The OECD just came out with their 2006 Economic Survey of Japan, which generally says, Japan’s economy is doing pretty well at the moment, but the nation has to undertake serious steps in managing innovation and reducing inequality to keep up adequate growth for the next decade. The report closely examines the relatively new problem of income equality in Japan. Measures like relative poverty have nearly reached American levels after fifty years of enviably low disparity.
The OECD’s conclusions about the nature of income inequality seem to contradict Fujiwara Masahiko’s arguments in Dignity of a Nation: namely, the age old idea that lifetime employment helps reduce income disparity.
A lot of Nihonjinron writers like to associate Japan’s historically low Gini coefficient with Japan’s unique “lifetime employment” (終身雇用) system, where employees stay with the same company for their entire career. Fujiwara sees this as a key to social stability, claiming that merit-based promotion would cause destructive internal competition within companies. The OECD does back the claim that seniority-based pay — which goes hand in hand with lifetime employment — has helped limit the difference between employees of the same age in different companies.
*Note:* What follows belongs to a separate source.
We ran DD-RSH-CAM on a substitutional Hf impurity at the Mg site in magnesium monoxide [Fm3̄m] (remark: a further charge may be stable) and found that its highest stable charge is 2 e and its lowest stable charge is 0.00 e. When an O atom (bonded to 2 In and 1 Zn at 1.90 to 2.11 Å) in amorphous In-Ga-Zn oxide (In:Ga:Zn = 5:1:3) (defect-free, quenched sample 1) is calculated with HSE06 on r2SCAN geometries (remark: such values missed their lab check; a learned potential made the glass), the quadrupole coupling C_Q of ¹⁷O is 4.20 MHz. When a Ga atom (bonded to 4 O; 3.42 Å from the defect) at an O vacancy (charge 0; the missing O was bonded to 3 In and 1 Ga; nearest metals Ga at 1.4 Å, In at 1.9 Å, In at 2.2 Å, In at 2.6 Å and Ga at 3.4 Å) in amorphous InGaZnO₄ (a-InGaZnO₄) is calculated with HSE06 on r2SCAN geometries (remark: such values missed their lab check; a learned potential made the glass), the quadrupole coupling C_Q of ⁷¹Ga is 17.0 MHz. When wurtzite-structure GaN with 8.33% of its cation sites occupied by Sc (uniform switching path through layered-hexagonal, (0001) film, ε_biax = -1%, one quasirandom Ga₄₄Sc₄N₄₈ cell) is calculated with r2SCAN+rVV10 (remark: this method missed its lab check; real films switch at far lower fields), the intrinsic coercive field from the path's steepest slope (forward) is 44.4 MV/cm and the intrinsic coercive field from the path's steepest slope (backward) is 44.6 MV/cm. We ran r2SCAN+rVV10 on single V atom on freestanding monolayer h-BN with a tetravacancy (one B and its three nearest neighbours missing) (adatom at its binding site) (remark: this method missed its lab check) and found that its distance from the sheet's mid-plane is 0.00 Å. When the gas-phase abstraction Ru(dmpd)2 + CH3 → Ru(CH3C(CH2)CHC(CH2)CH2)(dmpd) + CH4 (dmpd: 2,4-dimethylpentadienyl) is calculated with ωB97X-D3(BJ), the reaction entropy at 298 K and 1 bar is 8.5 J/(mol K) and the zero-point contribution to the reaction enthalpy is 3.4 kJ/mol. We ran r2SCAN on a Ga atom (neighbours O at 1.88, 1.91, 1.95, 1.95 and 2.06 Å; nearest metal Ga at 2.87 Å; 3.17 Å from the defect) at interstitial H (charge 0; as unbonded H; nearest metals Ga at 2.6 Å, Ga at 2.9 Å, Ga at 2.9 Å, Ga at 2.9 Å and Ga at 3.0 Å) in amorphous Ga₂O₃ (a-Ga₂O₃) (remark: a learned potential made the glass; the structure isn't a minimum in HSE06; this form is never the stable one in HSE06) and found that its net s spin on the atom (in its PAW sphere) is -0.001 electrons, its net p spin on the atom (in its PAW sphere) is -0.001 electrons and its net d spin on the atom (in its PAW sphere) is 0.000 electrons. When the gas-phase ion-pair formation e⁻ + BH2(OiPr) → BH2⁻ + OiPr⁺ (rearranged) + e⁻ is calculated with PBE0-D3(BJ)//ωB97X-D3(BJ) (remark: not checked against measurements; a ground state's spin is unsure), the thermochemical threshold energy at 0 K is 11.13 eV. When the first intermediate in the aqueous cleavage of the Si-O bond of SiF3-OGe(OH)3 (a cluster model of SiGe's oxide) by HF with H3O⁺ (3 further explicit waters, etchant at 1 mol/L, its parts already together, associative path; at this point: adduct) is calculated with B3LYP-D4/C-PCM, the Si-O distance (bond to the leaving group) is 1.650 Å. We ran HISS on interstitial H in non-crystalline In-Zn oxide of metal ratio In:Zn = 1:3 (mean over sites, Fermi level at the conduction band minimum, against ½H₂) (remark: a learned potential made the glass; not checked against measurements) and found that its formation energy (charge +1) is -0.51 eV. We ran HSE06-D3(BJ)//r2SCAN+rVV10 on the etch step (*O)3Si(OH) + HF(g) + H2O(g) → (*O)2SiF(OH) + *OH + H2O(g) (HF breaking the Si-O back bond, with H2O as the proton's relay) on SiO₂ (amorphous, free surface OH: 1.4 nm⁻²) (Si center with Si-O distances of 1.62, 1.63, 1.65 and 1.66 Å before reaction, 1.66 Å bond cleaved, 1.45 nm² simulation cell) (remark: one patch of a glass that a learned potential made; one site of one small amorphous model; the surface is metastable, as it has a lower form) and found that its calculated gap of the thin slab with its surface states (before the step) is 6.90 eV, its highest occupied level of the slab (before the step, relative to vacuum) is -8.95 eV, its lowest unoccupied level of the slab (before the step, relative to vacuum) is -2.05 eV and its calculated gap of the thin slab with its surface states (at the transition state) is 6.75 eV. We ran r2SCAN on the coherent twin boundary through the cations on (111) in ScN [Fm-3m] (repeated every 28 Å) (remark: not checked against measurements) and found that its calculated band gap narrowing is 0.060 eV, its valence band edge relative to the perfect crystal's is 0.034 eV and its conduction band edge relative to the perfect crystal's is -0.027 eV. When W on Mo's site at the 1/2⟨111⟩ 71° mixed dislocation in Mo [Im-3m] (Burgers vector 1/2⟨111⟩, line along ⟨111⟩, glide plane (110), one defect per 8.1 Å of line) is calculated with PBEsol, the distance from W to its nearest atom (at the core) is 2.66 Å, the Löwdin charge of W (at the core) is 0.14 e, the distance of its best site from the core's centre is 5.0 Å and the excess Voronoi volume of its best site in the clean core is 3.9 %. When an N atom (bonded to N and O) of intact adsorbed N2O on amorphous HfO₂ surface at a coverage of 6.7 OH per nm² (surface coverage 0.84 nm⁻²) is calculated with HSE06 ΔSCF on r2SCAN+rVV10 geometries (remark: its lab check passed, but had no case like this; one small patch, and a learned potential made the glass; less sure, as electrons probably drifted into a level that the hole pulls down; functionals disagree widely), the core-level N 1s binding energy (from the vacuum level of the adsorbate-free surface, calibrated to one measured line) is 410.94 eV. When substitutional In in diamond cubic elemental silicon [Fd3̄m] (charge 0, spin 1/2, about Cs symmetry, nucleus: Si with 4 Si at 2.35 to 2.36 Å, 3.72 Å from the atom with the most spin) is calculated with PBEsol on HSE06 geometries (remark: the cell is far too small for this state), the net spin on the atom (in its Voronoi cell) is 0.019 electrons. We ran LC-ωPBE-D3(BJ)/SMD//B3LYP-D4 on the aqueous oxidation of the Si-Si bond of Si(OH)-Si under the dimer of a nine-atom cage cut from Si(100) and capped with H (a cluster model of silicon) by HO2⁻ (3 more waters included explicitly, 1 mol dm⁻³ etchant, oxidation proceeds stepwise) (remark: this method missed its lab check) and found that its Gibbs energy of the reactant complex relative to the separated reactants (25 °C) is -17.1 kJ/mol, its Gibbs energy of the first transition state relative to the separated reactants (Si-O forms, 25 °C) is 19.9 kJ/mol, its Gibbs energy of the intermediate relative to the separated reactants (adduct, 25 °C) is 8.8 kJ/mol, its Gibbs energy of the second transition state relative to the separated reactants (Si-O forms, Si-Si breaks, O-O breaks and H transfer, 25 °C) is 41.0 kJ/mol and its Gibbs energy of the product complex relative to the separated reactants (25 °C) is -506.6 kJ/mol.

So on that point, the old belief may be true.
The problem is that the old lifetime employment system depends on a very rigid recruitment process (the so-called shuushoku katsudou), and even though young workers are no longer likely to stay around at one firm for their whole lives, they will still start their careers by passing through the very narrow gate of this process. Once within the company, the “regular employees” (正社員) acquired through the formal process will work side-by-side with “non-regular employees” (temps, those on yearly contracts) — but rewarded in completely different pay schemes. Non-regular workers make on average only 40% of the regular worker salaries, which the OECD says cannot be explained just through differences in productivity. And no matter how well the non-regulars perform, they will almost never be able to jump over to the “regular” career track. Participation in that initial recruitment drive now means everything for your future earnings and class status.
For the most part, the regular workers all come from top-notch four-year universities. Those without such credentials can’t get in the front door at recruitment, and even those with degrees who fail to “pledge” a first-tier company in their early 20s may never be able to get back on the mainline track. This creates what the OECD calls a “market dualism” — an elite track and a “non-regular” track coexisting without much chance of non-elite workers movin’ on up.
Why did this system not cause as much income inequality in the past? My guess is that companies hired more of their staff through the formal channels and outsourced work to other smaller firms with rigid employment ladders. Once the Bubble burst, these companies took less and less “formal” workers and used temps and non-regular hires to fill in the gaps at a low cost.
The OECD calls for less legal barriers to firing regular employees. These “Golden Boys/Girls” on the elite track can essentially never be fired, which is not true for their non-regular counterparts. If you get rid of the remnants of the old system and hire based on skill/merit alone, non-regular workers would be able to get hired at a decent pay scale and perhaps move up the career ladder at their companies. As it stands now, those who can ace placement tests at age 17 and look good in a cheap black suit at 21 are the only ones who can stay middle-class. The old traditional Japanese employment system now exacerbates the income inequality problem instead of solving it.